Official 2026 solo 401(k) values used
- Employee elective deferral limit: $24,500
- Standard catch-up for age 50 and over: $8,000
- Higher catch-up for ages 60 to 63: $11,250
- Defined contribution annual additions limit, excluding catch-up: $72,000
- Compensation cap used for employer contributions: $360,000
How to think about the result
A solo 401(k) usually has two moving parts: the employee elective deferral and the employer contribution. The IRS annual additions cap applies to the combined non-catch-up amount. Catch-up contributions sit on top of that limit when age rules allow them.

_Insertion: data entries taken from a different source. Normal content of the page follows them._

compound & space group & case & method & remark & formation energy [eV/atom] \\
\hline
Ti$_3$Ni$_2$Pt$_2$Bi$_4$ & C2 & - & LAK & doubtful: it includes the strain energy of another functional's geometry & -0.3 \\
Pt$_2$Ni$_2$Cu$_3$Ru & I4mm & - & r2SCAN-L & doubtful: it includes the strain energy of another functional's geometry & 0.1 \\
NbAu$_2$ & I4/mmm & - & OFR2 & - & -0.2 \\
Mg$_2$MnCdS$_2$Te$_2$ & Cm & - & DFT-r2SCAN & - & -1.0 \\
Hf$_5$MnRh$_4$ & P4/mmm & - & MACE-MPA-0 (machine-learned potential) & - & -0.8 \\
Sr$_4$Ir$_2$Cd$_3$In & Cm & - & DFT-r2SCAN & - & -0.3 \\
BaPdP & P63/mmc & - & MACE-MPA-0 (machine-learned potential) & - & -0.9 \\
K$_5$AuCl$_4$ & C2/m & - & DFT (LDA) & doubtful: it includes the strain energy of another functional's geometry & -1.7 \\
ScSbS$_3$ & P2$_1$/m & - & rVV10 & - & -1.2 \\
Co$_2$Pt$_2$Cu$_3$ & R3m & - & DFT-r2SCAN & - & 0.0 \\
TlCuTiTe$_3$ & P2$_1$/m & - & r2SCAN+SOC & doubtful: it includes the strain energy of another functional's geometry & -0.5 \\
YbNi2B2C & I4/mmm & - & DFT-HSE06 & doubtful: it includes the strain energy of another functional's geometry & -0.3 \\
SrBi2O4 & C2/m & - & r2SCAN+rVV10 & doubtful: it includes the strain energy of another functional's geometry & -1.9 \\
BaAg$_2$SnS$_2$Se$_2$ & C2 & - & DFT-PBEsol & - & -0.8 \\
Ag2CuSbTe4 & I-42m & - & DFT-r2SCAN & - & -0.1 \\
In$_2$GaAlN$_2$P$_2$ & P1 & - & DFT-PBEsol & doubtful: it relaxed to a cell whose proportions differ from the given one's by over 8% & -0.2 \\
Ge$_4$Zn$_2$O$_4$BrCl$_3$ & P1 & - & GAM & doubtful: it includes the strain energy of another functional's geometry & -1.0 \\
Pb$_4$CdS$_3$Se$_2$ & R3m & - & r2SCAN+rVV10+SOC & doubtful: it includes the strain energy of another functional's geometry & -0.6 \\
WAlO$_4$ & Cmmm & - & DFT-PBEsol & - & -2.5 \\
Ti$_2$VSn$_2$S$_{10}$ & C2/m & nanosheet, 1 ML & DFT-r2SCAN & doubtful: it includes the strain energy of another functional's geometry & -1.0 \\
Co$_2$PdNi & I$\bar{4}$m2 & - & PET-OMat-S (machine-learned potential) & - & 0.1 \\
Hf$_2$Al & P6$_3$/mmc & - & r2SCAN-L & - & -0.3 \\
Na$_2$LaSbS$_4$ & P2/m & - & DFT-HSE06 & - & -1.4 \\
Ba3Ca4 & I4/mmm & - & DFT-r2SCAN & - & 0.0 \\
Ca$_2$Cu$_4$Ga$_3$Si & P$\bar{4}$m2 & - & DFT-r2SCAN & - & -0.3 \\
SnGeIn$_4$Te$_8$ & P2/m & - & rev-vdW-DF2 & - & -0.2 \\
Ba2Sr2Ca3 & P-1 & - & DFT-PBEsol & - & 0.0 \\
Ag$_8$Sn & I4/mmm & - & r2SCAN+SOC & doubtful: it includes the strain energy of another functional's geometry & 0.0 \\
SrAuSbTe$_3$ & P2$_1$/m & - & DFT-HSE06 & - & -0.7 \\
LaCu$_2$GaGe & P4/nmm & - & DFT (LDA) & doubtful: it includes the strain energy of another functional's geometry & -0.5 \\
W$_2$O$_3$I$_4$ & C2/m & - & r2SCAN+rVV10 & - & -1.3 \\
Hf$_2$ZrC$_2$N & P3m1 & - & DFT (LDA) & doubtful: it includes the strain energy of another functional's geometry & -1.5 \\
Simulation summary

1. monoclinic Al$_2$SeS$_2$ (Cc, No. 9): SCAN (remark: doubtful: it includes the strain energy of another functional's geometry) enthalpy of mixing ΔH$_{mix}$ from the Imm2 end members Al$_2$S$_3$ and Al$_2$Se$_3$ 5.465 meV atom⁻¹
a-InGaZnO4 (cooling rate 270 K/ps), In atom (bonded to 5 O at 2.08 to 2.38 Å), defect-free, quenched sample 7 by r²SCAN with semicore states (remark: such values missed their lab check, which had only other elements; a learned potential made the glass) → ¹¹⁵In quadrupolar coupling constant C_Q 244 MHz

r²SCAN+D3(BJ)-ATM gives Ag substituting for Cu in CuAsO4 [I-4] (1 in 4) a substitution energy of 1.22 eV.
Calculated properties

At the DFT (PBEsol) level, Cd3SeTe2 (#44) shows a lowest Γ-point phonon frequency excluding acoustic modes (imaginary reported as negative) of 35.05 cm-1, a lattice thermal conductivity at 300 K, averaged over x, y and z of 4.848 W/m·K and an average lattice thermal conductivity of the isotopically pure crystal at 300 K of 4.905 W/m·K.
At the PBEsol+D3 level, Cd4SSeTe2 (#111) shows a computed band gap of 0.62 eV.
At the r2SCAN meta-GGA level, TiNi2P2 (#164) shows a formation energy from the elements of -0.87 eV atom⁻¹.
According to r2SCAN meta-GGA, Ni2CuAl (P4/mmm) has a cell volume per atom of 11.2 Å³ per atom.
According to HSE06 hybrid DFT, scheelite-type YVO4 has a cell volume per atom of 11.7 Å³ per atom. As measured, YVO4 (I41/amd) has a volume of 13.28 Å³/atom (diffraction).
According to optB88-vdW, Ba2Bi2O2Te3 (C2/m) has a m_h* (harmonic average over directions) of 0.332 m₀.
At the HSE06 hybrid DFT level, PdCuBiO (#129) (remark: without LO-TO splitting) shows a highest phonon wavenumber at q = 0 (without LO–TO splitting) of 540 cm-1.
According to DFT (PBEsol), LaYLuAlO6 (#146) has an aggregate shear-wave velocity V_S of 3.248 km s⁻¹ and a Debye temperature from elastic constants of 467.6 K.
At the PBEsol+DMFT level, Ti2GeAsTe2 (#115) shows a computed band gap of 0.00 eV.
At the HSE06 hybrid DFT level, MgAl2GeO6 (#146) (same cell size and shape as MgAl2SnO6) shows a computed band gap of 5.61 eV.
At the DFT (PBEsol) level, WPt3Zn2 (#123) shows a cell volume per atom of 14.4 Å³ per atom.
At the DFT (PBEsol) level, CuHg2GaSe4 (#82) (+1.5% [110]/[001] shear strain) shows an E_strain of 0.499 meV per atom and a shear component of the stress tensor of 0.433 GPa.
At the HSE06 hybrid DFT level, Cs4MoWO4S4 (#5) shows a formation energy from the elements of -1.64 eV atom⁻¹.
According to r2SCAN+D3(BJ), GeN (#58) has a Γ-point frequency of the computational cell's topmost phonon branch of 877.6 cm-1.
At the PET-OMAD-S (machine-learned potential) level, AlB2-type MgB2 (#191) shows a formation energy from the elements of -0.14 eV atom⁻¹. Experiment gives it a formation enthalpy of -51.5 kJ/mol, or -0.178 eV/atom (calorimetry).
At the r2SCAN meta-GGA level, AgTlSe2 (#166) (under biaxial strain of +2.4% in the (11-20) plane) shows a cell volume per atom of 23.9 Å³ per atom. In the lab, unstrained AgTlSe2 (P-31m) shows a volume of 28.01 Å³/atom (diffraction).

Computed values

## amorphous InGaZnO4 (cooled at 270 K/ps), Ga atom (with a share of the trapped electrons; neighbours O at 1.89, 1.92, 2.09 and 2.28 Å; nearest metal In at 3.01 Å; 1.72 Å from the defect) at an O vacancy (charge 0; the missing O was bonded to 2 In and 1 Ga; nearest metals Ga at 1.7 Å, In at 2.0 Å, In at 2.5 Å, Zn at 2.9 Å and In at 3.0 Å)
r2SCAN meta-GGA results
remark: not checked against measurements; a learned potential made the glass; with the core hole its sign may differ
initial-state Ga 1s core-level binding energy shift relative to the Ga average in the defect-free film: 0.49 eV
initial-state ΔBE(Ga 1s) vs. the same atom without the defect: 0.18 eV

For self-employed owners, the employer contribution math is not exactly the same as a flat 25% of net profit. That is why the self-employed mode here is labeled as a planning estimate.
Related pages
How to use the result
Start by treating the employee elective deferral and employer contribution as separate buckets. If the employee piece already uses most of the annual additions limit, the employer side may be smaller than you first expect. That is normal and is one of the most common solo 401(k) planning surprises.
In self-employed mode, focus on the direction of the estimate first. If the result is close to a limit that affects a real funding decision, it is worth checking the final number with tax software or a CPA before you actually make the contribution.
Examples
W-2 owner example
If an owner has $120,000 of W-2 compensation, elects the full $24,500 employee deferral, and uses a 25% employer rate, the employer contribution can still be substantial. The calculator shows how much room remains under the annual additions cap.
Self-employed example
If a self-employed owner enters $120,000 of net income, the employer side will usually come out lower than a flat 25% of that number because the planning formula uses adjusted earned income rather than raw profit.
Age-61 example
For someone age 61, the larger catch-up amount can increase the total contribution materially. That is why the calculator asks for age directly instead of assuming one catch-up number for everyone over 50.
Common mistakes
- Treating the employer piece like a simple wage-style percentage in self-employed cases.
- Forgetting that the $72,000 annual additions cap is separate from catch-up contributions.
- Assuming a solo 401(k) works exactly like a SEP IRA.
- Using the right formula on the wrong income base.
FAQ
Does this tool include Roth solo 401(k) planning?
No. It focuses on contribution amounts, not whether the employee deferral is Traditional or Roth.
Can I use this if I have employees?
Not really. This page is built around one-participant planning.